→ **Page excerpt**:

================================

Summary:
"We're gonna win the game, I guarantee it." Do you recognize that quote? If you don't, you should.
"We're gonna win the game, I guarantee it."
Do you recognize that quote? If you don't, you should. This is probably the greatest prediction ever made by a player, in a time when player predictions actually meant something. Who is the player, you ask? None other than Joe Namath, predicting the outcome of Super Bowl III. The New York Jets were facing off against the Baltimore Colts and were 10-point underdogs. The brash young QB would follow through on his prediction, winning 1969's big game 16-7. His boldness was innovative and would be copied time and again throughout sports history by some of the game's greatest athletes. Recently, however, this trend has gotten a little out of hand.
"I know we goin' win. I know we goin' bust they ass. Tomorrow night is the last game here in this building this year. Y'all can quote me, put it back page, front page, whatever."
Now I know most of you know who this is. It's Detroit's Rasheed Wallace giving his usual playoff prediction. This prediction came after a Game Three loss to the Cleveland Cavaliers and Lebron James. Rasheed was pretty much explaining, in his own crazy language, that the Pistons would defeat the Cavs in Game Four and wrap up the series back home in Game Five. Wallace's predictions have become so common that writers have coined the phrase 'guaransheed' to explain his constant predictions. This is Wallace's fourth such prediction and there is one problem. The Pistons lost Game Four. This forces me to bring forth the ultimate question; do player predictions mean anything anymore?
I have thought long and hard about this topic and came up with a checklist of sorts to see if this 'guaransheed' actually constitutes a meaningful prediction.

================================

→ **Task directions**:
According to the article on player predictions, by what score did the New York Jets win the 1969 big game against the Baltimore Colts?

→ **Information provided**:
================================

compound	space group	case	theory	remark	result
triclinic C27H26O5S	P1	-	ML-r2SCAN meta-GGA	-	effective mass (holes) 14.9 mₑ
Ni3Sn4(100) covered by PtSn(10-10)	-	-	ML-r2SCAN+rVV10	this method failed a lab check	work of separation per unit area 2.32 J/m²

================================

→ **Task response**:
16-7